• _REQUIRED WORK_: According to the text on Barbara Ess below, what did she follow to build her first pinhole camera?

• _TEXT UNDER STUDY_:
+++

There’s no simpler photographic apparatus than a pinhole camera. Any lightproof box with a tiny aperture on one end and some film inside will get you a picture, no lens needed. There are commercially manufactured pinhole cameras, but aficionados make their own. It’s a DIY kind of thing.
Barbara Ess hadn’t really found her métier as an artist until she built her first pinhole camera, following a diagram in a 1983 newspaper article. But she was already a name on the downtown scene, the publisher of Just Another Asshole, an occasional mixed-media magazine (the word “magazine” here covering anything from a photocopied zine to an insert in another magazine—Artforum—with squibs featuring tabloid-style headlines such as “Worker Abandons Self to Pigs” and “‘Lady’ Paid With Coupon,” to an LP record featuring 77 tracks, each under a minute long), and a musician in post-punk bands the Static and then the Y Pants.

+++

• _DATA_:
Relaxed structures: amorphous Ge31Sb29S25Te15

A learned potential made each cell by melting and quenching, and DFT then relaxed it at 0 K.

A cell of the glass, with its volume free (Ge30S24Sb28Te15), relaxed in r2SCAN+rVV10:
97
Lattice="14.0035 0 0 0 14.0035 0 0 0 14.0035" pbc="T T T"
Ge 11.334 5.175 0.216
Ge 10.025 8.828 0.212
Te 7.449 12.207 0.201
Sb 6.085 4.744 0.285
S 3.278 9.53 0.95
S 13.644 7.516 0.96
Sb 13.081 11.466 0.983
Te 9.052 6.553 1.119
Ge 1.6 0.463 1.234
Ge 2.688 2.678 1.518
S 10.927 3.103 1.49
S 13.311 0.67 1.708
Sb 0.76 4.484 1.736
S 7.756 1.748 2.445
Sb 10.983 10.118 2.398
S 2.503 12.748 2.377
Ge 12.892 2.781 2.577
Sb 5.789 0.298 2.714
Sb 9.855 12.762 2.743
S 3.213 6.564 3.11
S 6.417 10.204 3.114
Sb 2.569 8.972 3.203
Ge 6.913 3.783 3.267
Sb 13.567 8.377 3.292
Te 4.115 2.424 3.669
Sb 9.692 4.456 3.803
S 12.387 6.18 3.766
Ge 7.992 11.399 4.308
S 13.7 11.656 4.446
S 6.751 6.806 4.499
Ge 1.592 12.856 4.451
Ge 11.919 13.194 4.696
S 1.16 4.214 4.944
Sb 9.502 8.298 4.943
S 1.398 0.986 4.998
S 10.139 2.23 5.025
Ge 12.332 2.713 4.995
Ge 2.446 6.012 5.117
Sb 5.598 8.926 5.084
Te 6.707 13.582 5.305
Ge 13.077 5 5.602
S 3.055 11.791 5.769
S 1.341 7.736 6.067
Te 6.853 3.284 6.293
Te 9.687 5.816 6.437
Sb 13.338 0.826 6.501
S 4.13 5.586 6.482
Sb 11.699 9.344 6.465
Ge 6.907 6.007 6.719
Sb 7.873 9.89 6.71
Ge 4.123 13.66 6.744
Sb 10.997 12.09 7.054
Sb 4.177 3.267 7.309
Ge 9.906 2.395 7.685
Ge 13.123 4.935 8.16
Sb 8.856 13.75 8.176
Ge 1.705 7.239 8.284
Te 5.265 11.863 8.502
S 1.348 5.061 8.645
Ge 10.588 8.416 8.657
Te 4.113 8.151 8.832
Te 1.832 13.867 8.864
Sb 12.467 2.439 8.952
Sb 2.617 11.016 9.108
Sb 7.924 8.118 9.167
S 0.145 8.454 9.332
Ge 12.382 6.957 9.415
S 6.364 1.181 9.519
Sb 12.381 12.207 9.66
Ge 4.735 4.16 9.875
Te 8.982 4.264 9.961
Ge 10.866 10.127 10.375
Sb 10.491 0.262 10.492
Sb 8.277 10.638 10.597
Ge 6.745 3.061 10.792
Ge 4.647 6.467 10.841
Ge 2.988 0.546 11.092
Sb 5.524 13.497 11.159
Sb 2.635 3.188 11.269
S 12.026 6.605 11.618
Te 3.521 10.804 11.785
Sb 7.038 6.674 12.176
Ge 11.653 8.755 12.293
Te 10.126 3.474 12.369
Te 2.494 6.452 12.369
Te 1.105 13.516 12.794
Te 13.904 3.659 13.146
Ge 2.133 8.988 13.076
Ge 8.038 9.882 13.143
S 11.547 11.876 13.06
Ge 12.828 1.206 13.327
Sb 7.506 2.365 13.345
S 5.111 1.015 13.499
Ge 4.082 3.066 13.508
S 6.232 8.585 13.507
Ge 13.709 9.298 13.552
Sb 9.893 13.638 13.553

A cell of the glass, with its volume free (Ge32S26Sb30Te15), relaxed in r2SCAN+rVV10:
103
Lattice="14.2803 0 0 0 14.2803 0 0 0 14.2803" pbc="T T T"
S 12.98 13.373 0.108
Sb 5.704 5.585 0.367
S 6.67 10.924 0.586
S 0.059 10.397 0.813
Te 3.225 14.035 0.781
Sb 3.905 3.354 1.009
Te 13.963 3.703 0.951
S 10.732 10.774 1.12
Te 12.245 7.237 1.161
Ge 11.902 0.666 1.278
Ge 2.055 7.124 1.339
Ge 4.445 7.706 1.482
Ge 12.801 11.823 1.876
S 8.65 8.225 2.017
S 10.15 3.93 2.122
S 10.407 13.698 2.432
Sb 1.816 4.717 2.512
Ge 7.261 1.824 2.644
Sb 0.255 8.71 2.639
Ge 7.221 9.914 2.561
Ge 10.802 8.993 2.704
S 4.013 11.039 2.675
Sb 13.406 1.954 3.054
Sb 8.424 5.441 3.106
Ge 5.028 9.18 3.435
Sb 1.35 13.554 3.516
Te 5.653 14.054 3.451
Ge 1.946 10.888 3.636
Ge 9.401 0.976 3.699
S 8.499 11.382 3.663
Ge 11 2.831 3.919
S 7.041 3.501 4.348
Te 12.973 5.708 4.548
Sb 3.413 1.005 4.699
Sb 4.465 5.216 4.814
Te 13.128 10.673 5.105
Ge 7.275 12.616 5.089
Sb 10.335 6.336 5.262
Te 6.739 6.957 5.288
Te 2.392 7.145 5.346
Sb 13.624 13.47 5.617
S 2.778 10.957 5.898
Sb 4.431 8.953 6.075
Te 9.061 14.186 6.05
S 0.453 2.177 6.375
Sb 10.489 3.709 6.397
Ge 7.801 3.328 6.563
Ge 0.407 4.751 6.579
S 9.574 9.671 6.733
S 6.378 11.478 6.811
Ge 0.745 10.689 6.985
Ge 4.002 0.219 7.305
Ge 4.603 4.29 7.439
Ge 7.461 5.686 7.552
S 12.65 8.09 7.746
S 0.563 12.837 7.683
Ge 11.602 10.253 7.82
Ge 2.149 1.881 7.984
Ge 8.237 10.851 8.04
Sb 5.969 2.078 8.082
Ge 13.222 2.189 8.334
S 2.576 4.108 8.409
S 13.225 4.63 8.449
S 5.483 5.999 8.609
Ge 0.17 8.889 8.724
Te 11.191 13.555 8.654
Sb 9.745 6.293 8.922
S 1.453 7.161 9.235
S 7.118 9.278 9.353
S 0.755 1.534 9.72
Te 4.151 11.574 9.757
Ge 9.128 12.391 9.869
S 7.281 13.82 9.854
Sb 9.76 2.44 9.975
S 10.723 9.942 10.056
Ge 0.231 5.37 10.363
Ge 9.1 8.432 10.356
Te 0.042 10.491 10.839
Sb 3.765 14.222 10.88
Sb 8.504 4.789 11.044
Sb 12.643 13.367 11.043
Sb 4.488 3.252 11.104
Te 12.266 6.89 11.146
Ge 6.472 10.889 11.144
Ge 8.097 0.946 11.438
Sb 2.864 9.504 11.45
Te 12.061 2.024 11.657
Sb 4.535 6.014 12.016
Ge 10.417 12.208 12.119
S 5.527 8.939 12.202
Sb 1.605 0.289 12.793
Sb 2.2 3.136 12.886
Sb 6.357 2.242 13.003
Sb 10.476 5.744 13.002
Te 1.832 6.788 13.019
Sb 8.853 8.201 13.035
Ge 10.958 9.972 13.229
Sb 5.396 13.794 13.243
Ge 13.266 8.758 13.289
S 3.029 10.816 13.521
Sb 8.941 13.866 13.596
Sb 10.331 2.08 13.916
Ge 4.862 9.677 14.251

A cell of the glass, with its volume free (Ge30S24Sb28Te15), relaxed in r2SCAN+rVV10:
97
Lattice="13.9356 0 0 0 13.9356 0 0 0 13.9356" pbc="T T T"
Ge 0.403 12.078 0.002
Ge 2.884 7.046 0.443
Ge 7.53 12.47 0.528
Ge 5.536 0.008 1.009
Ge 11.192 0.34 1.013
S 0.678 1.623 0.96
Sb 2.665 9.679 0.99
Sb 13.169 7.452 1.083
Sb 11.95 11.591 1.278
Sb 4.384 3.539 1.443
Te 8.241 10.025 1.364
Sb 11.27 5.322 1.496
Te 6.609 6.747 1.51
Ge 1.941 13.56 1.468
Ge 5.769 9.255 2.18
Ge 4.187 6.056 2.352
Te 9.004 13.698 2.448
Ge 2.047 2.733 2.488
Ge 12.788 1.489 2.646
Te 8.704 3.47 2.585
Ge 5.108 1.431 3.04
S 1.021 4.642 2.955
Sb 9.892 10.825 3.548
Te 13.138 12.877 3.55
Te 1.284 8.209 3.701
Te 10.885 7.955 3.844
Sb 2.722 0.607 4.021
Sb 8.108 5.924 3.972
S 3.163 11.545 4.006
Sb 12.826 4.539 4.507
Ge 3.678 7.323 4.496
Sb 7.241 2.041 4.607
S 6.577 12.521 4.748
S 7.325 8.686 5.083
Te 5.919 4.514 5.179
Ge 1.111 10.962 5.246
Ge 4.775 11.395 5.54
Ge 0.235 6.629 5.576
Ge 5.2 8.944 5.839
Sb 2.7 3.15 6.027
Te 9.988 13.9 6.044
Ge 2.518 5.857 6.139
Te 13.871 2.763 6.418
Ge 10.675 7.432 6.524
Sb 10.254 4.771 6.619
S 0.867 13.034 6.567
Sb 8.948 9.742 6.724
Ge 7.842 12.391 6.745
S 2.24 9.912 7.23
S 4.353 12.797 7.263
Sb 11.903 12.26 7.443
S 6.16 1.899 7.497
Sb 13.101 8.107 7.468
Ge 2.331 12.026 7.868
Ge 6.87 4.218 8.147
Ge 5.245 8.173 8.192
Ge 7.273 0.228 8.618
Sb 3.127 6.591 8.623
Sb 3.349 2.139 8.712
S 7.119 6.978 8.704
Sb 13.889 5.659 8.87
S 12.622 0.081 9.021
S 9.969 11.643 9
Sb 11.401 4.118 9.095
Ge 8.315 8.858 9.226
Ge 4.574 4.475 9.271
Sb 9.351 1.86 9.504
Sb 4.886 10.251 9.838
S 10.432 8.184 9.918
S 13.238 10.496 10.033
S 2.088 12.532 10.035
Ge 13.805 12.669 10.342
Te 1.16 2.685 10.434
Ge 7.37 3.34 10.485
Ge 11.037 10.308 10.461
Te 5.583 13.445 10.615
Sb 2.637 8.656 10.793
Te 13.722 6.885 11.42
S 10.388 0.887 11.51
Sb 7.129 9.609 11.527
S 4.366 4.817 11.578
Ge 5.702 1.894 11.699
Ge 10.941 5.499 11.679
Sb 8.224 12.304 11.777
Te 8.251 5.049 12.21
Sb 4.656 7.297 12.383
S 13.628 13.563 12.355
Sb 3.134 2.712 12.5
S 10.455 10.871 12.488
S 1.364 10.255 12.918
Sb 9.801 2.236 13.446
S 11.845 3.853 13.358
Sb 0.879 5.437 13.634
S 6.736 1.54 13.695
Te 10.583 7.524 13.764
S 3.633 13.658 13.765
S 4.937 9.839 13.891

A cell of the glass, with its volume free (Ge32S26Sb30Te15), relaxed in r2SCAN+rVV10:
103
Lattice="14.3569 0 0 0 14.3569 0 0 0 14.3569" pbc="T T T"
Ge 11.298 12.442 0.17
Sb 8.685 13.116 0.192
Te 14.294 6.484 0.271
S 3.457 9.52 0.35
S 4.865 12.878 0.422
Sb 13.832 3.701 0.513
S 0.05 10.311 0.457
Sb 12.723 0.272 0.773
Sb 7.76 10.401 0.852
Te 5.106 5.296 1.064
Ge 0.881 12.553 1.094
Te 10.383 1.774 1.466
Ge 7.633 4.882 1.717
Sb 11.774 10.329 1.81
S 9.077 6.553 1.887
Ge 1.591 9.241 2.026
Te 2.126 1.094 2.187
Ge 11.83 3.76 2.325
S 9.458 10.085 2.619
Sb 4.236 13.338 2.829
S 5.893 0.886 2.856
S 1.717 11.404 2.945
Te 6.063 10.762 3.186
Te 12.864 7.19 3.281
Ge 4.281 4.555 3.433
S 7.69 3.523 3.457
Te 1.69 4.819 3.478
Ge 10.599 5.676 3.517
Sb 8.761 14.085 3.648
Sb 13.165 14.164 3.619
S 11.003 13.078 4.198
Ge 4.916 2.278 4.364
Te 12.936 2.485 4.383
S 5.075 6.394 4.472
Ge 7.525 12.054 4.953
Te 2.671 1.103 5.201
Ge 8.522 4.765 5.406
Sb 9.27 8.079 5.404
Ge 11.998 8.39 5.401
Sb 3.019 7.055 5.61
Sb 13.271 10.708 5.751
Ge 8.504 1.17 5.927
S 9.889 2.922 6.016
Sb 1.252 3.525 5.997
Te 4.539 9.432 6.128
S 5.777 12.959 6.068
Ge 6.371 2.345 6.349
Ge 8.939 10.565 6.362
S 12.767 6.895 6.914
S 6.77 4.408 6.977
Sb 11.074 12 7.076
Te 13.606 0.245 7.171
Te 3.121 4.98 7.582
S 9.255 7.083 7.698
S 2.129 12.471 7.833
S 8.781 14.178 7.76
S 5.302 1.365 8.114
Ge 6.604 13.329 8.212
Ge 13.775 10.393 8.364
S 7.87 10.878 8.392
Ge 11.934 1.919 8.535
Ge 11.338 7.646 8.465
Sb 3.716 9.804 8.752
Ge 0.096 12.756 8.813
S 13.566 3.608 8.899
Sb 1.146 8.424 8.98
Sb 8.914 2.544 9.248
Sb 5.393 7.435 9.247
Sb 11.304 10.137 9.362
Sb 3.663 13.412 9.549
S 2.486 1.292 9.803
Ge 7.341 9.225 9.849
Ge 6.365 2.084 10.054
Sb 8.731 5.205 10.127
S 12.247 6.637 10.272
S 11.963 0.588 10.465
Ge 14.097 3.556 11.045
S 1.283 5.254 11.057
Sb 4.756 3.876 11.333
Ge 0.054 13.302 11.297
Ge 0.919 1.299 11.421
Ge 1.304 9.336 11.467
Ge 8.93 8.122 11.599
Sb 2.318 11.858 11.631
Sb 8.534 13.188 11.647
Sb 5.92 0.043 11.729
Sb 9.976 1.373 11.718
Te 6.021 10.626 11.723
Ge 10.659 6.051 11.756
Ge 5.158 8.153 11.795
Sb 12.199 11.939 12.007
Ge 7.038 5.016 12.109
Sb 11.971 3.753 12.686
Ge 13.511 9.714 12.752
Ge 2.947 8.106 12.916
S 7.019 7.213 12.954
S 9.701 9.723 13.039
Sb 2.206 5.464 13.319
Te 2.53 1.056 13.564
Sb 5.265 2.173 13.641
Te 8.313 3.527 13.882
Sb 11.529 8.296 13.997
Ge 2.958 11.846 14.201

A cell of the glass, with its volume free (Ge30S24Sb28Te15), relaxed in r2SCAN+rVV10:
97
Lattice="13.9604 0 0 0 13.9604 0 0 0 13.9604" pbc="T T T"
Ge 1.389 3.764 0.244
Ge 8.721 13.023 0.213
Sb 13.162 9.147 0.329
Ge 6.924 3.895 0.533
Sb 11.16 5.261 0.649
Te 12.523 12.123 0.579
S 3.943 1.998 0.894
Sb 2.996 13.682 1.036
Ge 5.716 10.499 1.13
S 9.314 0.974 1.322
Ge 6.2 1.674 1.439
Sb 10.823 8.016 1.61
Te 13.283 1.807 1.787
S 8.314 5.077 1.807
Sb 8.307 10.893 1.776
Sb 1.93 10.056 2.277
Sb 11.038 0.423 2.99
Sb 12.37 4.175 3.131
Te 1.407 5.739 3.31
Sb 2.495 2.355 3.501
Ge 8.186 3.408 3.518
Te 4.495 10.315 3.483
S 5.25 5.315 3.622
S 7.847 8.041 3.634
Ge 5.913 0.499 3.69
Te 0.398 12.026 3.737
Sb 3.387 13.548 3.927
Ge 0.935 8.259 4.015
S 10.468 2.667 4.079
Sb 10.962 10.617 4.443
Te 7.862 12.865 4.469
Ge 4.57 3.482 4.838
Ge 6.909 6.343 4.758
S 6.23 2.06 5.322
Ge 12.736 8.758 5.27
S 8.461 4.896 5.396
Ge 8.747 9.306 5.373
S 11.711 6.757 5.556
Te 0.899 2.23 5.89
S 11.596 0.273 6.14
Sb 1.257 5.28 6.238
Te 2.451 8.213 6.205
Ge 6.848 10.878 6.156
S 6.161 7.443 6.573
Sb 0.6 11.993 6.691
Ge 3.49 11.413 6.831
Ge 3.714 4.432 6.897
Sb 9.757 7.343 6.987
Sb 11.446 11.931 7.035
Sb 9.916 1.672 7.326
Te 4.541 13.908 7.428
Sb 0.178 9.274 7.522
Sb 12.183 3.613 7.623
Ge 5.42 5.812 7.929
Te 8.481 11.911 8.068
S 11.055 8.98 8.416
Sb 1.925 1.041 8.455
Sb 7.166 3.957 8.924
Ge 3.353 3.256 9.01
S 3.566 10.833 9.148
S 13.36 2.042 9.176
S 10.349 0.655 9.512
Te 4.031 7.204 9.642
Ge 9.358 9.907 9.636
Te 10.989 5.263 9.695
S 0.787 6.011 9.657
Sb 7.655 7.921 9.829
Ge 4.415 12.795 9.834
S 5.344 2.544 9.866
Te 13.614 12.262 9.887
Ge 2.692 5.105 10.559
Ge 1.101 10.043 10.624
Ge 9.921 2.591 10.784
Sb 6.87 13.395 10.785
S 3.083 0.19 11.03
Ge 13.186 5.364 11.128
Ge 13.318 2.964 11.271
Sb 5.709 9.368 11.392
Ge 7.405 4.824 11.472
Te 12.497 8.912 11.596
Sb 9.223 6.767 11.937
S 7.377 11.257 11.906
Ge 10.193 10.249 11.978
S 1.313 2.485 12.199
Sb 1.032 13.129 12.252
S 11.567 2.261 12.437
Sb 10.75 12.786 12.419
S 2.046 10.968 12.568
S 8.06 2.987 12.675
Ge 3.142 5.222 13.047
Ge 5.594 5.373 13.025
Ge 6.583 0.122 13.455
Sb 13.771 6.004 13.675
Te 2.981 7.767 13.747
Ge 8.983 8.888 13.823
Sb 5.928 7.905 13.895
S 4.916 12.509 13.942

A cell of the glass, with its volume free (Ge32S26Sb30Te15), relaxed in r2SCAN+rVV10:
103
Lattice="14.2978 0 0 0 14.2978 0 0 0 14.2978" pbc="T T T"
Ge 1.932 8.885 0.141
Sb 4.105 4.625 0.358
Ge 12.863 5.906 0.361
S 7.133 12.702 0.645
Te 6.372 2.964 0.846
Ge 11.305 9.402 0.791
Te 8.613 7.158 1.004
Ge 0.124 10.362 1.047
Te 10.832 4.192 1.2
Ge 5.083 13.272 1.271
S 2.775 1.468 1.644
S 3.922 11.389 1.786
Sb 0.204 12.903 2.058
S 0.127 3.943 2.252
S 13.134 8.932 2.252
S 10.169 13.273 2.332
Sb 6.574 8.594 2.358
Sb 2.56 7.474 2.466
Ge 12.441 2.65 2.84
Sb 5.096 6.158 2.794
Ge 7.968 12.244 2.928
Sb 5.159 0.972 3.102
Ge 9.362 1.179 3.125
Ge 1.613 2.582 3.174
Ge 2.341 11.801 3.445
Ge 10.862 5.729 3.484
Sb 12.007 11.935 3.495
S 9.443 9.814 3.833
S 7.368 0.131 3.961
Sb 0.285 6.498 4.033
Te 8.396 4.669 4.095
Ge 2.674 9.432 4.28
S 0.587 1.039 4.415
S 3.101 3.644 4.435
S 12.071 4.044 4.818
Te 4.022 13.223 4.957
S 10.097 0.97 5.354
S 0.988 8.498 5.51
Sb 5.101 9.436 5.468
Ge 9.177 8.786 5.706
Sb 12.453 13.828 5.692
Sb 5.264 6.507 5.808
Ge 7.984 6.571 5.886
Sb 1.304 4.56 5.994
S 11.351 7.981 6.004
Ge 10.268 3.185 6.14
Ge 12.724 10.018 6.067
Ge 2.089 0.511 6.18
Te 5.925 3.245 6.604
Te 0.742 12.463 6.571
Sb 7.381 12.189 6.886
Te 10.963 11.901 7.17
S 13.463 5.955 7.595
S 4.252 10.091 7.689
Sb 3.202 5.803 7.831
Ge 8.307 9.855 7.813
Te 12.535 2.046 7.95
S 8.851 6.024 7.874
Ge 1.475 2.276 8.281
Ge 11.815 7.497 8.291
Sb 1.568 9.347 8.314
S 13.288 9.424 8.332
Ge 7.946 3.89 8.469
Sb 4.97 12.517 8.498
Sb 8.877 13.791 8.706
Sb 4.13 3.247 8.761
Ge 13.053 4.384 9.107
Sb 6.27 8.558 9.337
Ge 14.193 12.793 9.263
Te 6.473 0.863 9.628
Sb 10.205 9.876 9.718
S 0.77 3.932 10.004
S 6.383 4.872 10.02
Sb 1.927 7.068 10.102
Te 1.641 0.386 10.278
Te 1.696 11.126 10.45
Ge 12.006 1.464 10.511
Sb 9.697 2.748 10.769
Sb 6.037 11.053 10.757
S 11.713 13.597 10.915
Sb 11.276 5.245 10.994
Sb 8.739 12.005 11.014
Sb 8.472 7.872 11.087
Ge 4.213 7.838 11.239
Sb 14.186 2.187 12.009
Ge 13.223 8.288 12.045
Sb 7.557 5.259 12.113
Ge 7.191 14.286 12.104
S 3.631 2.856 12.505
S 13.067 4.704 12.572
Sb 3.823 10.023 12.858
Ge 5.448 1.54 13.043
Ge 5.338 6.471 13.058
Te 13.028 10.783 13.144
S 0.802 7.392 13.198
Ge 10.983 13.493 13.175
Te 9.228 1.402 13.259
Sb 8.247 9.387 13.468
Ge 2.2 1.201 13.632
S 11.458 7.501 13.574
S 4.13 13.918 13.568
Ge 5.752 8.7 14.13
Te 12.966 0.668 14.261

+++

• _PROBLEM SOLUTION_: A diagram in a 1983 newspaper article.